And way, way out in front this year was Roganic. Their potato & buttermilk, pumpernickel and spelt & wholemeal rolls with home-made salted butter was easily the best we've had all year and we ended up kicking ourselves for not taking some home in a doggy bag when we left the restaurant. The presentation of the whipped butter smeared on a stone handpicked by chef Ben Spalding made it even better and it was salted to perfection. Of course there are a lot of reasons to go to Roganic, but they had us at the bread.
Every year, we find a new restaurant or two that we take to so much it moves from our 'one to try' list to our smallish but perfectly formed favourites list. This year the first (and best) to reach that status was Opera Tavern. From our first visit where we encountered the mini Iberico pork and foie gras sliders that caused a sensation when it first opened, to return visits to try the crispy pigs ears and Jamón Ibérico de Bellota that literally melted away in front of our eyes in the heat of the dining room we've loved pretty much everything we've eaten here. There's a real passion to what's going on the plate here and it won't hurt your wallet (too much).
We have also spent many an happy hour this in the Riding House Cafe, a place that has singlehandedly revitalised the area north of Oxford Circus and whose artichoke puree is to die for.
An instant hit the moment it opened, Duck Soup quickly became the place everyone wanted to squeeze into - on the Friday lunchtime Hot Dinners tried it, we were cheek by jowel with Bloomberg’s Richard Vines and chef Stevie Parle with Bar Chick scoffing in the window table and Wahaca’s Thomasina Miers passing us on the way in as we left.

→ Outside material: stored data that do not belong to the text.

Relaxed surfaces of Sc4As3S (Cmmm)

Miller indices refer to the conventional cell with roughly a = 7.7 Å, b = 10.8 Å, c = 3.8 Å. A slab's termination, or an adsorbate's site, needn't be the most stable one. Unless it was free, the lattice is the bulk crystal's, which may come from another functional.

A (010) slab with AsSSc2 beyond the crystal's formula (As7S3Sc10), relaxed in r2SCAN:
20
Lattice="3.8268 0 0 0 7.6626 0 0 0 25.7182" pbc="T T F"
As 1.913 3.831 7.287
S 1.913 0 7.419
Sc 0 1.936 7.597
Sc 0 5.726 7.597
Sc 1.913 0 10.174
As 0 1.92 10.171
Sc 1.913 3.831 10.176
As 0 5.742 10.171
As 1.913 0 12.859
Sc 0 1.921 12.859
S 1.913 3.831 12.859
Sc 0 5.742 12.859
Sc 1.913 0 15.545
As 0 1.92 15.547
Sc 1.913 3.831 15.542
As 0 5.742 15.547
Sc 0 1.936 18.122
Sc 0 5.726 18.122
S 1.913 0 18.299
As 1.913 3.831 18.431

A (010) slab with S2 beyond the crystal's formula (As12S6Sc16), relaxed in r2SCAN:
34
Lattice="3.8268 0 0 0 15.3251 0 0 0 25.7182" pbc="T T F"
As 1.913 3.831 7.347
S 1.913 0.239 7.502
S 1.913 7.423 7.502
Sc 0 1.888 7.556
Sc 0 5.774 7.556
Sc 1.913 7.738 9.979
Sc 1.913 15.249 9.979
Sc 1.913 3.831 10.086
As 0 9.651 10.097
As 0 13.336 10.097
As 0 1.912 10.211
As 0 5.751 10.211
Sc 1.913 11.494 10.318
S 1.913 3.831 12.824
Sc 0 9.536 12.826
Sc 0 13.452 12.826
As 1.913 0 12.859
Sc 0 1.873 12.892
Sc 0 5.789 12.892
As 1.913 7.663 12.859
S 1.913 11.494 12.894
Sc 1.913 3.831 15.401
As 0 9.574 15.507
As 0 13.413 15.507
As 0 1.989 15.621
As 0 5.674 15.621
Sc 1.913 11.494 15.632
Sc 1.913 0.076 15.739
Sc 1.913 7.587 15.739
S 1.913 7.902 18.217
Sc 0 9.551 18.162
Sc 0 13.437 18.162
S 1.913 15.086 18.217
As 1.913 11.494 18.371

A month or so later it hit the headlines again when chef Alexis Gauthier, taking advantage of diners' proximity to each other, live-tweeted his meal there whilst earwigging on the Telegraph and Independent’s critics who happened to be having lunch there at the same time.
Of course none of this would matter if the food didn't live up to expectations. Happily we found that it did - and was reasonably priced to boot.

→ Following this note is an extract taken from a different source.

Relaxed structures: TaW3Si3Ge

In TaW3Si3Ge, a fraction x of the Ta atoms was replaced by Nb. Every composition used one cell of 16 atoms with 2 of these sites, and the atoms and the lattice relaxed.

NbW3Si3Ge (Pmm2), relaxed in PBEsol (VASP):
{"group": "Pmm2", "cell": {"a": 2.728, "b": 4.847, "c": 9.06}, "sites": [["Ge", "1a", 0, 0, 0.7992], ["Nb", "1b", 0, 0.5, 0.9458], ["Si", "1a", 0, 0, 0.3014], ["Si", "1d", 0.5, 0.5, 0.2044], ["Si", "1d", 0.5, 0.5, 0.6932], ["W", "1b", 0, 0.5, 0.447], ["W", "1c", 0.5, 0, 0.0616], ["W", "1c", 0.5, 0, 0.5473]]}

When Yianni from The Meat Wagon announced that he was putting the van up on bricks and opening up a permanent restaurant, some must have wondered he’d be able to preserve the grungy street style that epitomised his burger revolution. MEATliquor may be just yards away from the middle-England retail strip of Oxford Street, but its interior is all Brooklyn biker bar. Apparently a team of graphic artists hung out here for a week creating the psychotropic artwork that adorns every surface here. God knows what they were on, but the result is a permanent restaurant every wandering street food vendor would give their best grilling plates to have.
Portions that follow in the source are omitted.